PROBLEM REQUIREMENTS: Taking the lines below one at a time, count those with the string "Pmmm" and give the result alone.

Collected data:
[Start of section]
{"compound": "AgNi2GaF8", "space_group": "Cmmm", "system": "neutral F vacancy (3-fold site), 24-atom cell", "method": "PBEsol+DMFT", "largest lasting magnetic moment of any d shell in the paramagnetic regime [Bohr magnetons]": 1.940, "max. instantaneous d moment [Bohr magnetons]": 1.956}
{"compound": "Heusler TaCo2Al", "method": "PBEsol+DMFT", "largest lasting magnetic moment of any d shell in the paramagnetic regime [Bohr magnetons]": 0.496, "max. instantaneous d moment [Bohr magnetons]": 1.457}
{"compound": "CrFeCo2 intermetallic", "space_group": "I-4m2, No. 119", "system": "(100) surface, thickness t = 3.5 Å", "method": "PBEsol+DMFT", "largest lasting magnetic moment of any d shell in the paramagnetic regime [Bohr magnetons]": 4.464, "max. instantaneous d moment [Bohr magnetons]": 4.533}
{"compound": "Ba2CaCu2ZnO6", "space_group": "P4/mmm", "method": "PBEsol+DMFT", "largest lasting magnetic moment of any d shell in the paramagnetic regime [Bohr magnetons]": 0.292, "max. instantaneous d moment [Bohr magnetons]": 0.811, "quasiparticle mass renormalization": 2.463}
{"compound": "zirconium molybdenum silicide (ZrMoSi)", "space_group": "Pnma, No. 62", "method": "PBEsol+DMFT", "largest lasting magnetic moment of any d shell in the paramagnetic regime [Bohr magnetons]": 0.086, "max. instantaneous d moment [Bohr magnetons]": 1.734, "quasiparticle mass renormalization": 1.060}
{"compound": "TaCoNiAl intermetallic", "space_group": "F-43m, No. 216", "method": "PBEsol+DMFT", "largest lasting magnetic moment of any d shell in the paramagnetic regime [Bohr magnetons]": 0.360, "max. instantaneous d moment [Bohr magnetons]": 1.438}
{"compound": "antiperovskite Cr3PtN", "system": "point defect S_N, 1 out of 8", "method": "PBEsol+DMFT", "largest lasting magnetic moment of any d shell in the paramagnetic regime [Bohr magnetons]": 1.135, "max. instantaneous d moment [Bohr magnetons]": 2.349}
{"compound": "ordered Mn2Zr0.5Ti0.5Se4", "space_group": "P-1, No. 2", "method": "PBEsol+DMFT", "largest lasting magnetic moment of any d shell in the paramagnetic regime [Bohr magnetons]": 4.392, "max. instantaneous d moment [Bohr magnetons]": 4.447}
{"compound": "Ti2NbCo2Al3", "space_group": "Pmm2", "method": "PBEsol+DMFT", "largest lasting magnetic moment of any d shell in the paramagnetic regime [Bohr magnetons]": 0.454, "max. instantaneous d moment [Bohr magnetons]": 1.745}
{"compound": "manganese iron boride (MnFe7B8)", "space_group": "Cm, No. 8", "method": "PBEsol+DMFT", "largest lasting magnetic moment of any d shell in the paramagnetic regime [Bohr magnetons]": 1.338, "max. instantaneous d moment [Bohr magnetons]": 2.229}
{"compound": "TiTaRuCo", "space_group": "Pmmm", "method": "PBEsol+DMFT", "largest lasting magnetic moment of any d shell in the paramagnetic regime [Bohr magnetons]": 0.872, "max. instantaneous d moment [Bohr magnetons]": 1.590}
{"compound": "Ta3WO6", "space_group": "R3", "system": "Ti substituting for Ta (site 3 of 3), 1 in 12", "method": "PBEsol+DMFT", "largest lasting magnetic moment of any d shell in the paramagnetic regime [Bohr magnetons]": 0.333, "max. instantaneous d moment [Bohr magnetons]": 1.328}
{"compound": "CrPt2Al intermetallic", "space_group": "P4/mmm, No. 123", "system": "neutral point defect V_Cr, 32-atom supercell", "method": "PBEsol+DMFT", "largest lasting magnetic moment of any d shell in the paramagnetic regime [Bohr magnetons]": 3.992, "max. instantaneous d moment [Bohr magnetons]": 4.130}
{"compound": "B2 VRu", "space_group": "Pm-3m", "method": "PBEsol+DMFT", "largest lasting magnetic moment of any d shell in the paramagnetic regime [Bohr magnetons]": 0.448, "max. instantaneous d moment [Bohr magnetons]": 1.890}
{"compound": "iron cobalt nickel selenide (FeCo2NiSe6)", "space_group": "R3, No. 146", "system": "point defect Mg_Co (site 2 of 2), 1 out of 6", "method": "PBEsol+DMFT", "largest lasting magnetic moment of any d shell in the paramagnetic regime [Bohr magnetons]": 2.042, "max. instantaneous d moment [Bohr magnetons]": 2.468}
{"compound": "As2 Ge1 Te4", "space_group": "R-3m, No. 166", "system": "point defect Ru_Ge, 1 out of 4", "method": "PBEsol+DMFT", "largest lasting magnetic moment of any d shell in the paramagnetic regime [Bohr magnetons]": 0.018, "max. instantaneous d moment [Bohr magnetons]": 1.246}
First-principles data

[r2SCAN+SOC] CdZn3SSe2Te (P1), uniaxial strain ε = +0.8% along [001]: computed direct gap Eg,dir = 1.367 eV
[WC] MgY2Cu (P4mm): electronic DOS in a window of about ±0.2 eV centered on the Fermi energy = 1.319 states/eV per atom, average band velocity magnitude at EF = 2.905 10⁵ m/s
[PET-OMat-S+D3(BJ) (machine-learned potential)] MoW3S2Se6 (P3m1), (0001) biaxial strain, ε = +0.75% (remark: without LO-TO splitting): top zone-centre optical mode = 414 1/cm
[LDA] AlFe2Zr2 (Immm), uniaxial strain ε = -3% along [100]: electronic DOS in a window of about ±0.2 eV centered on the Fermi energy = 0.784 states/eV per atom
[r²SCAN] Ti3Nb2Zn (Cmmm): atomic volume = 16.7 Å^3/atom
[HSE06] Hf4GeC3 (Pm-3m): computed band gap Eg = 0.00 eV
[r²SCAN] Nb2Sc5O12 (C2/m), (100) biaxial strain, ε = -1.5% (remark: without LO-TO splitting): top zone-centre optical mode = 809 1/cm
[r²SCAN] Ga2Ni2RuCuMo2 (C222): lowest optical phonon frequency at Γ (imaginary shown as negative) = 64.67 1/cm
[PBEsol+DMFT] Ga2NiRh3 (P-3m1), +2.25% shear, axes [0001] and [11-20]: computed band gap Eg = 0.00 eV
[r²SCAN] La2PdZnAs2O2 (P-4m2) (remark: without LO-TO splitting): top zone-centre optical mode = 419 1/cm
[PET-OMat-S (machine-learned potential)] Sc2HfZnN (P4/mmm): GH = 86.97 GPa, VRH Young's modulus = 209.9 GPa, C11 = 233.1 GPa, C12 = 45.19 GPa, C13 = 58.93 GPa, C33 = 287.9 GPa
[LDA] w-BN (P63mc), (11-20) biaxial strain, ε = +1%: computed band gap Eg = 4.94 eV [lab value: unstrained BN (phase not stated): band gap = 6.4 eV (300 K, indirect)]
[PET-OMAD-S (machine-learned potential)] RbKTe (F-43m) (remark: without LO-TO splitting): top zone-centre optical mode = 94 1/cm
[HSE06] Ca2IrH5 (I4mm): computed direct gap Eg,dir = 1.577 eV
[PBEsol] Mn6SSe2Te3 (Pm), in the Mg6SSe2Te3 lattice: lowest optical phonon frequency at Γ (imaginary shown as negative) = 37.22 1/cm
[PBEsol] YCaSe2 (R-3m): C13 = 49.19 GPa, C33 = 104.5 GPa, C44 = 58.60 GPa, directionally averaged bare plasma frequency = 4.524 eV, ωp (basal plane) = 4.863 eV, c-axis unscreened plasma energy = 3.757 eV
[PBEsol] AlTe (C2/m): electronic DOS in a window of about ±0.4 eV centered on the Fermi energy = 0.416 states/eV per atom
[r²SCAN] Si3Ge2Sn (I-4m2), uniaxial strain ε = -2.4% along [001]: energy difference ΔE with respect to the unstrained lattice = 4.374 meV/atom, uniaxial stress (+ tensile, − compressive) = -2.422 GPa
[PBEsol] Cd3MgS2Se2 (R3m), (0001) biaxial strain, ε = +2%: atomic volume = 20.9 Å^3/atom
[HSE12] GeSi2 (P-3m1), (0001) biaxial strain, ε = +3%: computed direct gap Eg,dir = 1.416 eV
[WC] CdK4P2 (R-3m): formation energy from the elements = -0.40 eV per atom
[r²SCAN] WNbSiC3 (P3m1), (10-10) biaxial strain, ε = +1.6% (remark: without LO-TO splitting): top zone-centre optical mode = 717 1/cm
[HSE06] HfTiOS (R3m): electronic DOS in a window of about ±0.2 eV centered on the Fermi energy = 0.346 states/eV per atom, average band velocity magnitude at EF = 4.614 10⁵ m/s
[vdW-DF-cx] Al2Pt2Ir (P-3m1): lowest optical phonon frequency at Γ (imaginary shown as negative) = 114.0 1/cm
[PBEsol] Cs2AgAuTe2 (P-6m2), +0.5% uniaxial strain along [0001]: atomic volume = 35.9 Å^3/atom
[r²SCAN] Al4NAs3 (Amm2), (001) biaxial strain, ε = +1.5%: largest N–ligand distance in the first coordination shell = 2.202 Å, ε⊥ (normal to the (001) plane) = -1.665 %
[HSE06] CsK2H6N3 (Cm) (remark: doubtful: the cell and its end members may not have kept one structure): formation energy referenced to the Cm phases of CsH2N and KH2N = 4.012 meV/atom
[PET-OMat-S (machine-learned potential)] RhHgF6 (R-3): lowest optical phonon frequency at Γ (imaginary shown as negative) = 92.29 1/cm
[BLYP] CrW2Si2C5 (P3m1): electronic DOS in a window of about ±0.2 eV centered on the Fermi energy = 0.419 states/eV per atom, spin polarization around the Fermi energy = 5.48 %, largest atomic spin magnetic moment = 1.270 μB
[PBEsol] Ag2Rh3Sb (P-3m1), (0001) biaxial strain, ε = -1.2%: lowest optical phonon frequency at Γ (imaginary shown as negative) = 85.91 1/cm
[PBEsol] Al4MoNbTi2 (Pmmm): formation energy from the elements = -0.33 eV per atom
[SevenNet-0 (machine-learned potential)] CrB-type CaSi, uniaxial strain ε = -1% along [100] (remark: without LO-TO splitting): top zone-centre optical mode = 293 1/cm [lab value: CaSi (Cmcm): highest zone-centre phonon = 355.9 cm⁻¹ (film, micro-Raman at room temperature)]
[End of section]
REPLY: 2